Finally, this proposal would protect the robust and broad scale of consent that is fundamental to women's equality rights and the right to bodily autonomy. It would prevent courts from having to contort the law of sexual assault to fit the context of HIV non-disclosure, which is a very different set of circumstances from those usually seen in sexual assault prosecutions.
As I've outlined in our written submissions to you, we urge this committee to take this opportunity to clearly signal that the principles outlined in seminal sexual assault decisions, such as R. v. Ewanchuk, which give women the right to decide who touches their body and how, and clearly indicate that voluntary consent is required for any sexual touching, remain the foundational principles of sexual assault law and continue to bind future courts.
Finally, we would propose that prosecutorial directions for HIV non-disclosure are necessary to ensure that marginalized women are protected from violence.
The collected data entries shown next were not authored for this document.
# More states and competing phases in DFT: Ga2Ir3Pb3O12

DFT here is VASP in r²SCAN+rVV10.

S211, as DFT relaxed it:
P1; a 5.278, b 7.027, c 7.083, α 65.8, β 88.3, γ 86.7
Ga 0.269 0.900 0.131
Ga 0.763 0.078 0.365
Ir 0.239 0.432 0.607
Ir 0.756 0.088 0.878
Ir 0.259 0.940 0.612
Pb 0.800 0.574 0.396
Pb 0.750 0.628 0.863
Pb 0.260 0.365 0.127
O 0.595 0.842 0.533
O 0.816 0.359 0.236
O 0.345 0.227 0.487
O 0.176 0.644 0.728
O 0.104 0.984 0.337
O 0.396 0.624 0.322
O 0.914 0.044 0.647
O 0.588 0.362 0.726
O 0.946 0.819 0.066
O 0.562 0.077 0.131
O 0.077 0.232 0.882
O 0.445 0.912 0.879
Ga has 5 O at 1.84–2.09 Å; Ir has 5 or 6 O at 1.92–2.10 Å; Pb has 4 to 7 O at 2.18–2.83 Å; Ir–Pb contacts of 2.70 Å.

The relaxation of S211 on the coarser k-mesh, printed by the script:
step   energy/eV  volume/Å³  force/(eV/Å)  pressure/GPa  cycles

We've submitted to you in our submission that the reckless transmission of HIV non-disclosure should be prosecuted under non-sexual assault provisions of the Criminal Code. We would further submit that the transmission should not be an offence when the accused feared violence would result from disclosing their HIV status or feared violence if they insisted on condom use.
As we know, the use of a condom is a gendered requirement and women don't always have as much control over condom use as their partner if they engage in sex under duress, were coerced into sex or the sex occurred without the consent of the accused.
In short, to best protect the equality rights of people living with HIV and to protect women from sexual violence, we propose that HIV non-disclosure be removed from sexual assault law and that the reckless transmission of HIV should be prosecuted under criminal provisions that do not deal with sexual assault, with clear prosecutorial guidelines that ensure that women are not criminalized for the violence committed against them.
Thank you very much for hearing from LEAF.